Towards Stable Radial Basis Function Methods for Linear Advection Problems
Jan Glaubitz, Elise Le M\'el\'edo, and Philipp \"Offner
TL;DR
This paper develops two new radial basis function methods with weak boundary enforcement for linear advection problems, ensuring energy stability and demonstrating effectiveness through numerical experiments.
Contribution
It introduces two novel RBF approaches based on flux reconstruction and SATs that achieve strong energy stability for linear advection problems.
Findings
Both methods are proven to be strongly energy stable.
Numerical results confirm the theoretical stability in 1D and 2D cases.
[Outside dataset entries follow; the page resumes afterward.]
O 6.784 9.509 -1.645
O 0.452 11.293 -1.635
O 2.63 2.225 -1.549
O 1.03 8.639 -1.393
O 1.397 13.971 -1.254
O 11.25 6.347 -1.184
O 5.627 6.643 -1.187
O -0.208 1.614 -1.136
O 0.097 4.906 -1.054
O 4.12 8.951 -1.116
O 8.371 4.837 -0.989
O 4.125 12.087 -1.016
Sr 2.409 4.186 0.037
Sr 7.85 7.249 -0.009
Ta 12.542 7.263 0.011
Sr 2.354 10.37 -0.039
Ta 4.369 7.453 0.088
O 4.019 5.763 1.074
O 2.887 8.186 1.147
O 5.733 7.995 1.252
Ga 5.175 5.505 2.519
Ga 2.107 7.261 2.532

O in place of one Ga atom (Ga8Ge6O43Sr9Ta3, charge -1), loosely relaxed in r2SCAN:
69
Lattice="8.3958 0 -5.1176 -4.1979 7.271 -5.1176 4.1979 7.271 5.1176" pbc="T T T"
Ga 2.138 7.369 -7.668
Ga 5.301 9.041 -7.737
Ga 5.163 5.412 -7.625
O 4.588 3.868 -6.761
O 1.094 8.635 -6.779
O 6.898 9.415 -6.804
O 4.116 8.847 -6.382
O 5.625 6.588 -6.304
O 2.776 6.452 -6.205
Sr 2.448 4.073 -5.304
Sr -0.616 7.404 -5.326
Sr 2.427 10.41 -5.286
Sr 6.53 3.016 -5.174
Sr 7.791 7.196 -5.211
Sr 6.701 11.418 -5.193
Ta -4.161 7.264 -5.133
Ta 4.172 7.317 -5.06
O 0.05 9.719 -4.255
O 4.164 2.413 -4.197
O 8.447 9.616 -4.205
O 3.927 5.649 -4.007
O -2.663 7.918 -3.994
O 7.177 0.971 -3.921
O 3.443 8.617 -3.873
O 8.203 12.972 -3.893
O 5.777 7.602 -3.816
O 9.172 3.399 -3.458
O 2.666 12.174 -3.482
O 0.835 3.523 -3.403
O 6.783 4.857 -3.436
O 9.286 6.213 -3.444
O 5.049 13.591 -3.396
O -1.682 4.726 -3.309
O 5.183 10.776 -3.338
O 0.131 6.56 -3.101
O 1.342 7.354 -2.889
Ge 8.418 4.832 -2.723
Ga 5.21 5.566 -2.683
Ga 5.076 8.979 -2.684
Ge 4.266 12.153 -2.69
Ge -0.082 4.782 -2.559
Ge 4.162 2.5 -2.465
Ge 8.346 9.592 -2.463
Ge 0.03 9.724 -2.537
O 1.037 8.303 -1.855
O 2.615 2.104 -1.67
O 4.644 4.022 -1.703
O 6.787 9.227 -1.715
O 0.692 11.124 -1.688
O 9.455 8.458 -1.636
O -0.105 1.586 -1.179
O 11.294 6.348 -1.155
O 5.585 6.503 -1.141
O 4.155 8.911 -1.071
O 1.476 13.769 -1.122
O 8.444 4.837 -0.983
O 2.759 6.354 -0.928
O 4.202 12.178 -0.945
O -0.039 4.737 -0.842
Sr 2.453 4.158 -0.064
Ta 4.098 7.209 -0.061
Sr 7.7 7.28 -0.071
Sr 2.474 10.362 -0.043
O 3.945 5.657 1.309
O 5.699 7.718 1.315
O 3.054 8.323 1.321
Ga 5.312 5.514 2.488
Ga 2.176 7.27 2.542
Ga 5.21 9.024 2.474

O in place of one Ga atom (Ga8Ge6O43Sr9Ta3, charge -3), loosely relaxed in r2SCAN:
69
Lattice="8.3958 0 -5.1176 -4.1979 7.271 -5.1176 4.1979 7.271 5.1176" pbc="T T T"
Ga 2.17 7.266 -7.726
Ga 5.316 9.079 -7.648
Ga 5.038 5.466 -7.497
O 0.97 8.4 -6.836
O 6.863 9.549 -6.752
O 4.581 3.922 -6.548
O 3.113 6.271 -6.512
O 5.679 6.722 -6.3
O 4.075 8.934 -6.322
Sr 7.903 7.324 -5.285
Sr 6.592 3.049 -5.168
Sr 2.335 10.373 -5.204
Ta -4.113 7.248 -5.102
Ta 4.199 7.371 -5.057
Sr 6.671 11.451 -5.132
Sr 2.3 4.305 -5.047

The approaches effectively handle boundary conditions without stability issues.
Abstract
In this work, we investigate (energy) stability of global radial basis function (RBF) methods for linear advection problems. Classically, boundary conditions (BC) are enforced strongly in RBF methods. By now it is well-known that this can lead to stability problems, however. Here, we follow a different path and propose two novel RBF approaches which are based on a weak enforcement of BCs. By using the concept of flux reconstruction and simultaneous approximation terms (SATs), respectively, we are able to prove that both new RBF schemes are strongly (energy) stable. Numerical results in one and two spatial dimensions for both scalar equations and systems are presented, supporting our theoretical analysis.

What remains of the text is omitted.